Reading through the Minor Prophets section will certainly give you some perspective on life. Some might see it as a lot of doom and gloom, but, remember, when God warns about coming punishment, there is always the implied, “You can always turn and this could be avoided.” Many times, though, people were set in their ways and refused to turn, to repent, and be saved the hassle of the coming trouble.
We get this idea when we read Obadiah, who comes right before Jonah. Obadiah, besides being the shortest book in the Old Testament, also comes across as fairly harsh. There seems to be very little room to maneuver for the people on the receiving end of judgment. It would seem their hearts had become so enmeshed in their way of life that the possibility of repenting had all but disappeared. Which is where Jonah comes in to challenge that idea.
See, Jonah was called to preach judgment to the Ninevites. Nineveh was the capital city of Assyria, a historically notorious country for violence, cruelty, and harsh treatment of its own people and conquered peoples. Assyria had also been the nation to conquer and capture the northern kingdom of Israel – so Judah would be right to fear Assyria, especially later when Assyria showed up on their doorstep. Anyway, Jonah received his call and promptly “noped” right out to the coast to catch a boat to Tarshish. The Bible is almost comical in its threefold repetition of Jonah’s destination, as if to say, “No really, Jonah is dead-set on removing himself from this whole going to Nineveh thing, and don’t try to stop him.” There are times when people can choose to not go with God’s calling… this was not one of those times. God was not taking “no” for an answer.

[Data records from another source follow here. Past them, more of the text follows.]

# Bound pairs of defects: NaCr3Cl8O, polymorph F1

The nominal charges in NaCr3Cl8O are Na +1, Cr +3, Cl -1 and O -2.

Defects of opposite charge attract, and two antisites that undo each other can sit side by side. So the cheapest neutral exchanges or pairs of vacancies were put in one cell and relaxed, the first on its chosen site and the second on the nearest site of its kind. A vacancy near its own interstitial wasn't tried. Such a pair may heal, but where it doesn't it can be much cheaper than the two apart. Such a cell is neutral, but its dipole still meets its images. That is taken away as for two point charges, of the size that the two have when apart, in the static permittivity, and half of it joins the error bar, taken at their nominal charges if those are larger.

The supercell of 104 atoms, the settings of VASP's r²SCAN+rVV10+U, the formation energy and the crystal's chemical potentials are those of the native point defects. There the perfect cell's energy was −944.0088 eV, and the band edges gave E_v = 2.575 eV and a gap of 1.79 eV.

## The Cl-on-O antisite with the O-on-Cl antisite

The two sites are 2.87 Å apart in the perfect crystal. VASP printed this energy after each step of the relaxation, in eV, and then these last iterations.

```
   1 F= -.93610736E+03 E0= -.93610736E+03  d E =-.361084E-65  mag=    72.0000
   1 F= -.94066017E+03 E0= -.94066017E+03  d E =-.940660E+03  mag=    71.9955
   2 F= -.94233701E+03 E0= -.94233701E+03  d E =-.942337E+03  mag=    72.0011
   3 F= -.94278764E+03 E0= -.94278764E+03  d E =-.942788E+03  mag=    71.9989
   4 F= -.94294847E+03 E0= -.94294847E+03  d E =-.942948E+03  mag=    71.9992
   5 F= -.94305075E+03 E0= -.94305075E+03  d E =-.943051E+03  mag=    72.0007
   6 F= -.94313714E+03 E0= -.94313714E+03  d E =-.943137E+03  mag=    71.9988
   7 F= -.94318026E+03 E0= -.94318026E+03  d E =-.943180E+03  mag=    72.0005
   8 F= -.94321459E+03 E0= -.94321459E+03  d E =-.943215E+03  mag=    71.9999
   9 F= -.94323507E+03 E0= -.94323507E+03  d E =-.943235E+03  mag=    72.0001
  10 F= -.94324828E+03 E0= -.94324828E+03  d E =-.943248E+03  mag=    71.9998
  11 F= -.94325537E+03 E0= -.94325537E+03  d E =-.943255E+03  mag=    72.0001
  12 F= -.94326086E+03 E0= -.94326086E+03  d E =-.943261E+03  mag=    72.0001
  13 F= -.94326340E+03 E0= -.94326340E+03  d E =-.943263E+03  mag=    72.0002
  14 F= -.94326464E+03 E0= -.94326464E+03  d E =-.943265E+03  mag=    71.9996
  15 F= -.94326579E+03 E0= -.94326579E+03  d E =-.943266E+03  mag=    72.0001
  16 F= -.94326538E+03 E0= -.94326538E+03  d E =-.943265E+03  mag=    72.0000
  17 F= -.94326592E+03 E0= -.94326592E+03  d E =-.943266E+03  mag=    71.9999
  18 F= -.94326538E+03 E0= -.94326538E+03  d E =-.943265E+03  mag=    71.9999
   1 F= -.94326718E+03 E0= -.94326718E+03  d E =-.274978E-29  mag=    72.0000
   1 F= -.94322630E+03 E0= -.94322630E+03  d E =-.104938E-31  mag=    72.0000
   1 F= -.94326652E+03 E0= -.94326652E+03  d E =-.320583E-30  mag=    72.0000

       N       E                     dE             d eps       ncg     rms          rms(c)
...
DAV:  14    -0.943264777593E+03    0.16667E-01   -0.67515E-02  3200   0.819E-01    0.621E-01
DAV:  15    -0.943267877814E+03   -0.31002E-02   -0.46823E-02  3224   0.488E-01    0.439E-01
DAV:  16    -0.943267077113E+03    0.80070E-03   -0.57690E-03  2896   0.234E-01    0.323E-01
DAV:  17    -0.943266291172E+03    0.78594E-03   -0.47334E-03  2640   0.283E-01    0.180E-01
DAV:  18    -0.943266409611E+03   -0.11844E-03   -0.51346E-03  3056   0.198E-01    0.122E-01
DAV:  19    -0.943266516590E+03   -0.10698E-03   -0.12114E-03  1824   0.115E-01
   1 F= -.94326652E+03 E0= -.94326652E+03  d E =-.320583E-30  mag=    72.0000

  free  energy   TOTEN  =      -943.26651659 eV
  energy  without entropy=     -943.26651659  energy(sigma->0) =     -943.26651659
```

With the other k-point the same atoms gave this.

```
   1 F= -.94326611E+03 E0= -.94326611E+03  d E =-.240148E-32  mag=    72.0001
```

Among the native defects, the two relaxed states gave these values.

| State | E_defect − E_perfect (eV) | Far atoms' constant (V) | E_corr (eV) | E_f against the pure elements, at E_F = 0 (eV) |
|---|---|---|---|---|
| Cl-on-O antisite at +1 | −2.460 | −0.041 | 0.314 | 0.70 |
| O-on-Cl antisite at −1 | 3.200 | 0.042 | 0.315 | 0.66 |

The pair's cell lies −943.2665 − (−944.0088) = 0.742 eV from the perfect one, and its largest force ended at 0.040 eV/Å. The relaxation and the second sampling of k took 201 min of wall time on 16 CPU cores. Far apart the two are cheapest at charges +1 and −1, where they cost (−2.460) + (0.314) + (3.200) + (0.315) = 1.368 eV, counting each one's difference and its correction. Two such point charges attract by 0.784 eV among their images and by 0.760 eV alone, so +0.024 eV is added to the pair's cell. Their binding energy is 1.368 − (0.766) = 0.60 ± 0.06 eV, where a positive value means that they attract. The error bar covers the k-points, the corrections and the three relaxations, and leaves out strain between images and the functional. An exchange adds and removes nothing, so the pair costs 0.77 eV under any conditions.

At the undoped crystal's Fermi level at 600 K a lone defect can take another charge. In their lowest charges there, the two cost 0.96 eV when O-rich and 0.92 eV when O-poor, so against those the neutral pair is bound by 0.19 and 0.15 eV. A charged pair wasn't tried, and could bind more.

Each neutral pair's formation energy with its two defects far apart, and with the second on the nearest site of its kind to the first one's chosen site, which needn't be the closest pair in the crystal. The difference is their binding energy. A subscript is the site.

One arrangement of each pair was tried: the first defect on its chosen site, and the second on the nearest to that, which needn't be its own best. Another may bind more strongly.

So a storm comes up, some plot devices happen, and Jonah is tossed overboard and sits inside a sea creature for three days praying. While it is a lovely prayer, it is odd that the idea of an apology or acknowledgment of wrongdoing never come up. It’s as if Jonah recognizes God’s power, but is continuing to hold his heart just out of reach of being softened or changed. God gives Jonah a second chance, and Jonah is vomited out onto shore. Vomited, ya’ll… Ugh.
Jonah walks the length of the city, and the entire city, nay the nation, begins fasting and mourning their behavior and repents. And, well, God relents. See, Jonah’s message wasn’t “turn or burn.” Jonah’s message was, “This place is gonna be toast in a month or so. Good luck!” The Ninevites turned on the off chance that God would relent – and God did.
So why tell this story? Well, there are groups here in America that you probably see as Ninevites: Republicans, Democrats, Northerners, Southerners, Liberals, Conservatives, etc. Are they in need of God’s love and message? Or do you really just want to watch them wallow in whatever destruction you see coming?
At the end of the story, Jonah was mad at God. He was angry because God had relented from allowing destruction to fall on the Ninevites. Jonah was angry at God’s character, revealed at Sinai and in Jesus: “For I know that You are a compassionate and gracious God, slow to anger, abounding in kindness, renouncing punishment.
How would you react if you found out your “enemies,” or those you see as doomed to destruction had received God’s forgiveness? What would you do if you found out your scope of God’s grace was too narrow? Would you pout like Jonah? Would you refuse to celebrate like the older brother in the story of the prodigal son?
I wonder sometimes if the American church, in particular, really wants to go out and reach the lost. I don’t wonder if it doesn’t secretly revel in its “special” status while watching the world continue on its path. I don’t wonder if that’s a similar attitude the Israelites held before the exile…
How does the way you speak about others model to your children the values of evangelism, grace, mercy, and forgiveness? How does your lifestyle set you apart from the world without removing you from the world? What may you need to repent of in order to extend grace to others?